The Time Monster
Liking "The Time Monster" is a
rare thing. There are some stories that you can be respected for liking
because they are smart - "Ghost Light" or "Warriors Gate" are confusing
enough to make you look intelligent for seeming to understand them, for
example. And likewise there are some stories which are so dumb it's cool
to like in a knowing, wittily ironic way - like "Creature from the Pit".
"The Time Monster" is not okay to like, because everyone knows its
rubbish. Except me, because I love it.
The thing is, I can't see
what's wrong with it. The Doctor/companion relationship has never been
closer than here, as Jo "Cretan jazz" Grant rides across the countryside
at hyperdrive speed with Uncle Who and the phallic-shaped TARDIS sniffer-outer.
There is a great outward plot about beings from outside time - a creature
that feeds on time itself! - and such intriguing devices as characters
being aged and youthed, a wall of frozen time and an object which can
exist in one time period while an immovable "shadow" of it exists in
another. The inner theme is even better - the best exploration of the
Doctor/Master relationship we ever got. The Master's hatred of the Doctor
somehow comes through here better than in any other pre-"Deadly Assassin"
story, yet his core motivation is still to taunt him by "risking
everything". It nevertheless ends with the Doctor pleading for the
Master's life. What better scene with which to sum up our hero?

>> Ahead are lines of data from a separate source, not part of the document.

DFT results

- PdBe2 [P63/mmc, #194]: DFT (r2SCAN) crystallographic density Dx 6.91 g/cm3, energy relative to competing phases 34 meV/atom, energy of cohesion 4.31 eV atom⁻¹, DOS at the Fermi level 0.27 per eV per atom
- Ca4Zr3Nb2F30 [C2/m, #12]: PBE0 E_form -3.8 eV atom⁻¹
- CsTlSiO4 [Cc, #9]: DFT (PBE) crystallographic density Dx 5.28 g/cm3, energy relative to competing phases 45 meV/atom, energy of cohesion 4.62 eV atom⁻¹
- TlLuMg3S5 [Pmm2, #25]: r²SCAN+rVV10 E_form -1.7 eV atom⁻¹
- Sr3Tm4O9 [R3]: hybrid DFT (HSE06) (remark: 4f levels left out) theoretical smallest valence-to-conduction band separation at the same k-point 5.21 eV
- MnBe3 [Cmmm], no spin: DFT (PBE) crystallographic density Dx 3.82 g/cm3, energy of cohesion 3.71 eV atom⁻¹, DOS at the Fermi level 0.54 per eV per atom
- Mn2Co4GaSb [P4/mmm, #123]: DFT (r2SCAN) crystallographic density Dx 9.05 g/cm3, energy relative to competing phases -11 meV/atom, energy of cohesion 4.05 eV atom⁻¹, DOS at the Fermi level 0.34 per eV per atom
- KNaThF6 [P-3, #147]: r²SCAN+rVV10 shear modulus 22 GPa, tensile modulus 56 GPa
- LuNiPb [P-62m, #189]: DFT (PBEsol) E_form -0.4 eV atom⁻¹
- sodium bismuth sulfide [R-3m, #166], no spin: DFT (PBE) V/N 24 Å3/atom
- RbHgClF2 [C2/m, #12]: hybrid DFT (HSE06) theoretical smallest valence-to-conduction band separation at the same k-point 4.03 eV
- Cu2(OH)Cl3 [P-1, #2]: r²SCAN+rVV10 E_form -0.9 eV atom⁻¹
- Mn2CoAs [I41/amd, #141]: DFT (r2SCAN) crystallographic density Dx 7.15 g/cm3, energy of cohesion 3.79 eV atom⁻¹, DOS at the Fermi level 0.28 per eV per atom
- Li2BeS2 [Pna21, #33]: DFT (PBE) theoretical bandgap energy 3.9 eV
- ThAsS [P4/nmm, #129]: DFT (r2SCAN) V/N 23 Å3/atom
- YRhAs [P-62m, #189]: DFT (r2SCAN) crystallographic density Dx 8.05 g/cm3, energy relative to competing phases 47 meV/atom, energy of cohesion 5.37 eV atom⁻¹, DOS at the Fermi level 0.65 per eV per atom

First-principles data

| compound | symmetry | method | result |
|---|---|---|---|
| orthorhombic pentacopper silicide | Amm2, #38 | r2SCAN meta-GGA | mean Bader charge on copper atoms -0.01 e; mean Bader charge on silicon atoms 0.06 e |
| rhombohedral V₂MoCr₂ intermetallic | R3̄m, #166 | r2SCAN meta-GGA | mean Bader charge on vanadium atoms 0.52 e; mean Bader charge on molybdenum atoms -0.64 e; mean Bader charge on chromium atoms -0.20 e |
| Y2RuIrAl | Imm2 | r2SCAN meta-GGA | mean Bader charge on yttrium atoms 1.64 e; mean Bader charge on ruthenium atoms -2.13 e; mean Bader charge on iridium atoms -2.58 e; mean Bader charge on aluminum atoms 1.44 e |
| monoclinic Pd₂ZnAl₆ intermetallic | C2/m, #12 | r2SCAN meta-GGA | mean Bader charge on palladium atoms -1.93 e; mean Bader charge on zinc atoms -0.43 e; mean Bader charge on aluminum atoms 0.71 e |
Calculated properties

We ran r2SCAN+rVV10 on BaO5Os (R32, #155) (no spin) and found that its atomic volume is 14.5 Å³ per atom.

Simulation summary

compound & symmetry & case & functional & remark & result \\
\hline
PtS₂Se₂Sn & P3m1 & Pt_Se⁰ center (next to 3 Pt), supercell size: 24 atoms, reference: pure elements & PET-OMat-S (machine-learned potential) & doubtful: it includes the strain energy of another functional's geometry & energy of formation 1.14 eV \\
tetragonal perovskite KNbO₃ & - & Sr_K center, on 1 of 8 sublattice sites & DFT-PBEsol & doubtful & substitution energy -2.60 eV \\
Computed values

We ran r2SCAN+rVV10 on ZrTeO₄ in P2₁/c, #14 and found that its net magnetization is 0.00 μB per atom.

When Pb₂LaO₃I in Pmma, #51 is calculated with r2SCAN+rVV10, the mass density is 7.85 g/cc, the decomposition energy ΔE_d (compound minus competing phases) is 18 meV per atom and the atomization energy per atom is 4.98 eV/atom.

When Li₅TeI₃ in P3̄m1, #164 is calculated with HSE, the theoretical minimum vertical gap between the valence and conduction bands is 3.86 eV.

We ran GGA-PBE on CsLa₂Pa₂As₅ in R3̄m, #166 and found that its net magnetization is 0.00 μB per atom.

We ran r²SCAN on ScMg₃ in P4/nmm, #129 and found that its V/N is 23.0 Å³ per atom.

When KTlO in C2/m, #12 is calculated with HSE, the theoretical band gap is 1.84 eV.

We ran r2SCAN+rVV10 on the (001) surface plane of CsAcBe₄N₄ in P4/nbm, #125 and found that its ionization potential is 1.22 eV.

When Nb₄VSn₂Ge in I4/mcm, #140 is calculated with r²SCAN, the V/N is 17.8 Å³ per atom.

compound & symmetry & system & theory & remark & result \\
\hline
VS2 & P6_3/mmc & - & PBE+D3(BJ) & - & near-Fermi-level density of states (DOS, window half-width ≈ 0.4 eV) 0.501 states/eV per atom; electron spin polarization in an energy window around EF -14.81 %; maximum site-projected spin moment 0.703 μ_B \\
FePtNi6 & Fm-3m & neutral Pt vacancy, calculated in a cell of 32 atoms & r²SCAN & - & near-Fermi-level density of states (DOS, window half-width ≈ 0.4 eV) 0.848 states/eV per atom; electron spin polarization in an energy window around EF -63.69 %; M_tot per cell 31.7 μ_B; maximum site-projected spin moment 3.288 μ_B \\
ScGaSb2 & R-3m & - & GGA-PBEsol & - & near-Fermi-level density of states (DOS, window half-width ≈ 0.4 eV) 0.634 states/eV per atom \\
ZrNb3Si2C6 & P3m1 & N on the C site (site 5 of 6), 16.7% N doping & rSCAN & - & near-Fermi-level density of states (DOS, window half-width ≈ 0.4 eV) 0.390 states/eV per atom \\
LiAg2Ga & Fm-3m & neutral Ag-on-Li antisite, 32-atom cell & GGA-PBEsol & - & near-Fermi-level density of states (DOS, window half-width ≈ 0.4 eV) 0.290 states/eV per atom \\
CeNiAs & P63/mmc & neutral Ni vacancy, 24-atom cell & GGA-PBE & doubtful & near-Fermi-level density of states (DOS, window half-width ≈ 0.4 eV) 1.713 states/eV per atom; electron spin polarization in an energy window around EF 60.74 % \\
Ti3Co2PdGe3 & Amm2 & - & GGA-PBE & - & near-Fermi-level density of states (DOS, window half-width ≈ 0.4 eV) 0.780 states/eV per atom; electron spin polarization in an energy window around EF -0.95 %; maximum site-projected spin moment 0.403 μ_B \\
YTiGe & P4/nmm & - & rev-vdW-DF2 & - & near-Fermi-level density of states (DOS, window half-width ≈ 0.4 eV) 1.066 states/eV per atom \\
TaWS4 & P-6m2 & Sb on the S site (next to 3 W), 6.25% Sb doping & r2SCAN+D3(BJ) & - & near-Fermi-level density of states (DOS, window half-width ≈ 0.4 eV) 0.497 states/eV per atom \\
InLiO & P4/mmm & - & GGA-PBE & - & near-Fermi-level density of states (DOS, window half-width ≈ 0.4 eV) 0.160 states/eV per atom \\
HfTi3Si8 & C222 & - & GGA-PBE & - & near-Fermi-level density of states (DOS, window half-width ≈ 0.4 eV) 0.349 states/eV per atom; TiSi2–HfSi2 mixing energy (Fddd endmembers as reference) 13.62 meV atom⁻¹ \\
CoNiSi4 & P-1 & neutral interstitial Si, calculated in a cell of 36 atoms & GGA-PBE & - & near-Fermi-level density of states (DOS, window half-width ≈ 0.4 eV) 0.199 states/eV per atom \\
Nb4TaC3N2 & Amm2 & - & GGA-PBE & - & near-Fermi-level density of states (DOS, window half-width ≈ 0.4 eV) 0.584 states/eV per atom; Nb4TaN5–Nb4TaC5 mixing energy (Amm2 endmembers as reference) -25.55 meV atom⁻¹ \\
GaSb & I-4m2 & Sn on the Ga site, 12.5% Sn doping & GGA-PBE & - & near-Fermi-level density of states (DOS, window half-width ≈ 0.4 eV) 0.432 states/eV per atom \\
Ti4CN3 & R-3m & - & GGA-PBEsol & - & near-Fermi-level density of states (DOS, window half-width ≈ 0.4 eV) 0.361 states/eV per atom \\
Ba-122 (BaFe2As2) & - & P on the As site, 25% P doping & vdW-DF-cx & doubtful & near-Fermi-level density of states (DOS, window half-width ≈ 0.4 eV) 0.733 states/eV per atom \\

It's perfectly definable in
"The Time Monster" just what it is that sets the Doctor and the Master
against one another, motivation lacking since the latter turned up
seemingly on a whim in "Terror of the Autons" to destroy his nemesis. His
re-appearance back then suggested some age-old feud, yet this is clearly
not the case. The Master never once refers to something the Doctor has
DONE to incur his wrath, barbed comments perhaps relating back to the
beginning of his vendetta. No, it's who the Doctor actually IS that
rattles the Master's cage. The Doctor doesn't inspire hatred in the Master
as much as irritate the tits off him. The Doctor is cast here as the
ultimate do-gooder, the moral crusader who, in the Masters warped
perspective (perhaps), risks his life not to save his friend but simply to
have the last word.
Thus the Doctor's actions
become akin to cheating at poker against a trigger happy opponent. The
Master doesn't care if the stakes are high, in fact he's getting off on
the power trip, but his motivational gain is only in getting one over on
the Doctor. People criticise "The Time Monster" because it's played
flippantly. The Doctors time jammer, the Master's gleeful hand-rubbing and
even Jo Grant's wig all give proceedings the air of a Christmas Jolly, and
Doctor Who fans are annoyed by nothing more than characters on-screen not
taking the programme seriously; in a sense, it's seen as mockery of Doctor
Who, which by association means mockery of them. Doctor Who is obviously
the most serious, important thing on TV, so why are you clowning around?
The catch with "The Time
Monster" is that the story is about two Time Lords to whom the humans they
use are anything but important. It's impossible to avoid using the
often-quoted comparison to small boys stirring up ants, but those are the
roles they adopt. The Doctor protects his friends, but not because they
are equals; it's because it's his moral duty, at the most because he's
become fond of them. When the Doctor appears to join forces with The
Master in "The Claws of Axos" it's oddly believable. Meanwhile the Master
is the boy who treads on the ants nest to teach his preachy friend that
the creatures are disposable. To say "The Time Monster" is a story taken
less than seriously is true, but there lies the whole point to the
venture, and the key to the relationship between the two enemies. The fate
of Atlantis - lest we forget a single, primitive lost city that even
history knows is already doomed - is not important and we all know it. But
it's the Doctor's duty as a good man to try and save it, and the Master's
to prove that his actions are motivated only by a pointless moral compass.